New Orleans mayor indicted on federal corruption charges
The indictment against Cantrell came after the September 2024 indictment of local businessman Randy Farrell, who was charged with exchanging gifts with the mayor so that she would allegedly fire a municipal employee who was investigating Farrell's building inspection company.
Among the alleged gifts were tickets to a January 2019 New Orleans Saints football game, which was being played with an appearance at the Super Bowl on the line, a cellphone and lunch at an upscale Ruth's Chris Steak House in the city.
Cantrell had also drawn scrutiny for an alleged affair with a now retired New Orleans police officer who had served as her bodyguard. The bodyguard, Jeffrey Vappie, allegedly claimed he was at work while he was actually engaging in 'a personal and romantic relationship' with the mayor.
Vappie was charged as a co-defendant in Friday's indictment against Cantrell, full details of which were not immediately available, as Guardian reporting partner WWL Louisiana reported. He had previously been charged with wire fraud and lying to FBI agents in July 2024, shortly after he retired from New Orleans' police force.
The allegations called to mind the 2018 scandal that cost the Nashville mayor, Megan Barry, her job and centered on an affair with her bodyguard, Robert Forrest. Prosecutors who had obtained the 2024 charges against Vappie have alleged he researched that case online two years earlier.
Both Vappie and Farrell have pleaded not guilty to the charges previously filed against them.

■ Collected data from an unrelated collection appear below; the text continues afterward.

Machine-learning estimates, not calculations

monoclinic HfO2 (P21/c), Cr_i interstitial beside Ca at a Hf site by ML-predicted HSE06 => complex binding energy, Ca_Hf(-2) + Cr_i(-1) → Ca_Hf–Cr_i(-3) -0.11 eV
ZrO2 (P42/nmc), La_int in the +3 charge state, tetragonal by ML-estimated HSE06 => migration energy 2.35 eV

These calculated values have been blurred a little, so none is exact.

For reference, the approximate DFT (r2SCAN) metastable (0/−1) CTL above the VBM for the Be-C pair (BeGa–CO) in monoclinic Ga2O3 is 2.44 eV.
If you need the (0 1 0) in-plane migration barrier (upper bound) for Zn migration by the interstitial mechanism in HfZrO4 (Pc, ordered ferroelectric, charge +2), approximate DFT (r2SCAN) gives 2.1 eV.
For the S-Sn pair (SSi–SnSi) in Si, we find the approximate hybrid DFT (HSE06) pairing energy for n-type limit, EF = Ec (energy released on pairing) to be about -0.2 eV.
Question: For the GeI2/HfS3 vdW heterojunction, what is the conduction band offset Ec(GeI2) − Ec(HfS3) in approximate r2SCAN+rVV10 with HSE06 band edges? Answer: about 1.13 eV.
The approximate r2SCAN (Ansatz, on VASP's structure) number for the electron SBH shift of P substituting for Si in plane 2 (site 1, 4 Si neighbors) at the a-Ni0.50Si0.50/Si interface, sample 3 is -0.6 eV.

Estimates for ideal, clean interfaces

With surrogate r2SCAN+rVV10, we obtain for PmPo(100) (Fm-3m) grown on Ta(100) (Im-3m) an ideal work of separation of 2.4 J/m2.
Calculations on Pd7Se4(010) (P2_12_12) grown on Pt2Si3(0001) (P6_3/mmc) with surrogate r2SCAN+rVV10 yield an ideal work of separation of 2.5 J/m2.
Calculations on HoMg(100) (Pm-3m) grown on PtGe(001) (Pnma) with surrogate r2SCAN+rVV10 yield an ideal work of separation of 3.4 J/m2.
With surrogate r2SCAN+rVV10, we obtain for C2/m AlNbO4(20-1) on Pnma Mg2SiO4(100) an ideal work of separation of 0.9 J/m2.
With surrogate r2SCAN+rVV10, we obtain for Pd(111) (Fm-3m) grown on NaInSe2(11-20) (R-3m) (remark: this method failed a lab check: work of separation) an ideal work of separation of 1.7 J/m2.
Calculations on Ta4AlC3(0001) (P6_3/mmc) grown on Co2MnGe(110) (Fm-3m) with surrogate r2SCAN+rVV10 yield an ideal work of separation of 4.7 J/m2.
With surrogate r2SCAN+rVV10, we obtain for Ti5Si3(10-11) (P6_3/mcm) grown on TaS2(0001) (P6_3/mmc) an ideal work of separation of 2.6 J/m2.
With surrogate r2SCAN+rVV10, we obtain for In(101) (I4/mmm) grown on TmAu(100) (Pm-3m) an ideal work of separation of 2.2 J/m2.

These calculated values have been blurred a little, so none is exact

Q: What does approximate HSE06 give for La on Hf's site next to Sr on Hf's site in Hf0.5Zr0.5O2 in hafnia's polar orthorhombic form, with Hf and Zr in alternate (001) planes (remark: the host may rearrange around La_Hf–Sr_Hf(-1))?
A: The charge transition level (0/-1) below the conduction band minimum is 4.83 eV.

Q: What does approximate HSE06 give for Si on the C sublattice adjacent to a single Si atom replacing C in diamond?
A: The +1/0 thermodynamic level below the CBM is 4.6 eV.

Task: estimate the approximate HSE06 result for an Al atom occupying a Ga site paired with Cd replacing a Ga atom in wurtzite GaN.
Answer: transition level below conduction band (0/-1) 2.69 eV

Q: What does approximate HSE06 give for Cl on O's site next to F on O's site in alpha-Al2O3?
A: The +2/0 transition level relative to the CBM (downward) is 1 eV.

Q: What does approximate HSE06 give for Sc in place of one Zr atom next to a V_O vacancy in monoclinic ZrO2?
A: The CBM-referenced depth of ε(+1/0) is 1.2 eV.

Task: estimate the approximate HSE06 result for B on Al's site next to interstitial N in wurtzite AlN.
Answer: transition level below conduction band (+3/+2) 5.59 eV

Machine-learning estimates, not calculations

formula  symmetry  system  functional  remark  result
θ-Al2O3  C2/m  complex of Ti substituting for Al and a Li interstitial  surrogate HSE06  -  pair binding energy for a Fermi level at the conduction band's bottom 0.7 eV
wurtzite GaN  -  As_Ga-Ca_Ga pair  ML-estimated HSE06  -  reaction energy gain for As_Ga(0) + Ca_Ga(-1) → As_Ga–Ca_Ga(-1) 0.35 eV
4H-SiC  -  F_C-S_C pair  ML-estimated HSE06  -  binding energy associated with F_C(-1) + S_C(0) → F_C–S_C(-1) 1.66 eV
m-HfO2  -  Li_Hf-Si_Hf pair  surrogate HSE06  shallow levels aren't counted  -1/-3 ionization level above the VBM 1.87 eV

Machine-learning estimates, not calculations

At the ML-predicted r2SCAN level, substitutional Ba on the Si sublattice diffusing with a Si vacancy in charge state +2 in SiC [F-43m] (3C) shows an activation energy for migration of 5.21 eV.
At the estimated HSE06 level, Ti substituting Ge and migrating via a Ge vacancy with charge -2 in Ge (diamond-cubic) shows a kinetic barrier to long-range diffusion of 1.45 eV.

While the Donald Trump-led US justice department obtained the indictment against Cantrell about seven months into the Republican's second presidency, the federal investigation into the mayor began while Joe Biden – her fellow Democrat – was in his second full year in the Oval Office.
Cantrell's lawyer, Eddie Castaing, confirmed to the Associated Press on Friday that an indictment was returned against his client. He also said her name was read aloud by a federal magistrate judge as a defendant.
Cantrell, a native of Compton, California, had been a New Orleans city council member before winning election as its mayor in November 2017. She thus became New Orleans's first female mayor and was re-elected four years later.
Her second term – which saw the unexpected death of her husband in August 2023 – is due to end in January 2026. Cantrell was term-limited from seeking another stint as mayor, and several candidates have signed up to run to replace her in a primary election set for October.
Cantrell on Friday became the first New Orleans mayor charged with federal crimes while still in office. The federal investigation into her began with 2022 subpoenas issued with respect to an image consultant that she employed.
Only one other person who has served as New Orleans mayor has been indicted by the US government on federal corruption charges during the city's 307-year history: Ray Nagin.
Nagin was New Orleans's mayor when the failure of federal levees there during Hurricane Katrina on 29 August 2005 destroyed the city and caused about 1,400 deaths. He was convicted in 2014 on charges of bribery, honest services wire fraud, money laundering, filing false tax returns and conspiracy, and was sentenced to 10 years in prison.